A combination of factors, including the heat wave that hit much of the country in June and earlier this month, are blamed for the drought, which rivals the geographic extent of the multiyear droughts of the 1950s and the 1930s, a decade marked by the historic Dust Bowl that devastated agriculture in the central United States.
But while the USDA designated it to be the largest single disaster of its history effective July 12, the drought itself is not breaking records.
Large, but not unprecedented
In terms of the area affected, the current drought is parching a similar amount of land as the multiyear droughts of the '50s and '30s; however, it is not as severe or as long-lasting, said Mark Svoboda, a climatologist with the U.S. National Drought Mitigation Center at the University of Nebraska-Lincoln.
He refers to the current drought in the Midwest as a "flash drought," because it arrived in a time frame of weeks to months, relatively fast for a drought. The mild winter this year didn't recharge soil moisture and the heat wave that arrived in late June pushed some places over the cliff, Svoboda said.
This drought hit at a critical time for corn, with devastating effects for the future harvest, Svoboda added.
Tom Vilsack, the USDA secretary, noted that the forecast for other agricultural products, including soybeans and livestock, had been hurt by the drought, and on July 11, announced a streamlined disaster designation process intended to get aid to affected areas more quickly, as well as other changes.
Heat and climate
While the unusual heat has contributed to the drought — June ushered in the warmest 12-month period since record-keeping began for the continental United States in 1895 — it isn't the only cause. La Niña also played a part.
Part of a natural climate fluctuation, a La Niña event is associated with cooler ocean surface temperatures in the equatorial Pacific Ocean. La Niña affects weather patterns around the world, and in the southern part of the United States, it is associated with dry weather. Both this year and last saw La Niña events, contributing to the current drought.

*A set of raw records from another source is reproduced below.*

Simulation summary

## In3Al2GaSe6, nanosheet, uniaxial ε = +0.75% along the shortest lattice translation
PBE results
energy relative to the unstrained structure: 0.292 meV/atom
σ2D (uniaxial, tensile positive): 0.402 N/m

## tetragonal FeGa2Te4 [P-42m]
SevenNet-0 (machine-learned potential) results
remark: not the ground state
volume per atom: 31.4 Å³ per atom

## tetragonal AgIn2 [I4/mmm]
LDA results
computed band gap: 0.00 eV
lab value: AgIn2 (C16, I4/mcm): band gap 0 eV (a metal, no gap)

## monoclinic Nb2Mo4IrPt [Pm], -0.8% [010] uniaxial strain
LDA results
volume per atom: 15.4 Å³ per atom

## trigonal Ti2MoCN2 [P-3m1], +1.6% [1-100] uniaxial strain
r2SCAN results
electronic density of states near the Fermi level (within about 0.4 eV): 0.393 states/eV per atom
energy relative to the unstrained structure: 3.188 meV/atom
uniaxial stress σ (positive in tension): 6.684 GPa

## ZrSnSe4 [P-3m1]
PBE0@PBE results
computed smallest direct gap: 2.241 eV

## hexagonal Mo3AlC2 [P6_3/mmc]
PET-OMat-S (machine-learned potential) results
lowest zone-center optical phonon frequency (negative if imaginary): 54.74 cm^-1

## 14H-silicon carbide, (0001)-plane biaxial strain: +2%
PET-OMat-S (machine-learned potential) results
energy relative to the unstrained structure: 14.17 meV/atom
mean in-plane stress σ∥ (positive = tensile): 10.36 GPa

## Hf2WMoN4 [P4mm]
r2SCAN results
volume per atom: 10.9 Å³ per atom

## orthorhombic Cd3MnTe4 [Pmm2]
r2SCAN results
volume per atom: 34.3 Å³ per atom

## monoclinic GeSi2N4 [Pm]
MACE-MPA-0 (machine-learned potential) results
volume per atom: 11.2 Å³ per atom

## wurtzite magnesium telluride, (10-10)-plane biaxial strain: +1.5%
PET-OMAD-S+D3(BJ) (machine-learned potential) results
energy relative to the unstrained structure: 2.129 meV/atom
mean in-plane stress σ∥ (positive = tensile): 0.732 GPa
- Mo₂PtNi (Pmm2, #25): PET-OMat-S (machine-learned potential) lowest optical phonon at the zone centre (negative if imaginary) 100.8 cm⁻¹
- CoAl (P213): SevenNet-l3i5 (machine-learned potential) lowest optical phonon at the zone centre (negative if imaginary) 154.3 cm⁻¹
- Sr₂YFeO₆ (Fm3̄m, #225): r²SCAN (remark: not the ground state) energy of formation -2.73 eV per atom
- HfPt₆Si₄ (P6̄m2, #187): PET-OMat-S (machine-learned potential) volume 15.6 Å³ per atom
Calculations on the TaW2(001) surface (space group Fmmm) (thickness t = 20.4 Å) with PBE yield a density of states within about 0.2 eV of the Fermi level of 0.563 states/eV per atom.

compound	system	theory	remark	quadrupole coupling C_Q of ¹⁷O [MHz]
a-InGaZnO4	O atom (bonded to 2 In, 1 Ga and 1 Zn; 3.77 Å from the defect) at an O vacancy holding one H (charge +1; as H on metal; the missing O was bonded to 1 In, 1 Ga and 1 Zn; nearest metals In at 1.9 Å, Ga at 2.3 Å, Zn at 2.4 Å, In at 2.8 Å and In at 3.4 Å)	HSE06 on r2SCAN geometries	such values missed their lab check; a learned potential made the glass	-2.04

bare (10-10) face of hexagonal wurtzite ZnO, ligand transfer O* + NbCl5 → O-NbCl4* + Cl*, which hands Cl to a top Zn atom (originally bonded to 3 O), 1.34 nm² cell by transition-state theory on ωB97M-V//r2SCAN+rVV10 (remark: not checked against measurements; a higher saddle may lie on the way) => log10 of the unimolecular rate constant in s⁻¹ at 150 °C, adsorbed state to transition state 10.9, log10 of the unimolecular rate constant in s⁻¹ at 250 °C, adsorbed state to transition state 11.3, log10 of the unimolecular rate constant in s⁻¹ at 350 °C, adsorbed state to transition state 11.6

The configuration of the jet stream, a band of high-altitude westerly winds, also contributes, although its current position, to the far north above the continent, is not uncommon for summer, according to Mike Brewer, a physical scientist with the National Oceanographic and Atmospheric Administration. The jet stream's position keeps cooler air locked further north above it and lets warmer, more southerly air dominate over much of the United States.
Whether or not global warming is also a contributing factor is more difficult to say.
"In global warming, we expect more extremes, more droughts, more heavy precipitation. But we can't attribute this to global warming," Brewer said. "This is inside the realm of what we have seen before as evidenced by the '30s and '50s, when things were even worse."
But he added: "If you look at global temperature, it is certainly on the way up from what we can tell."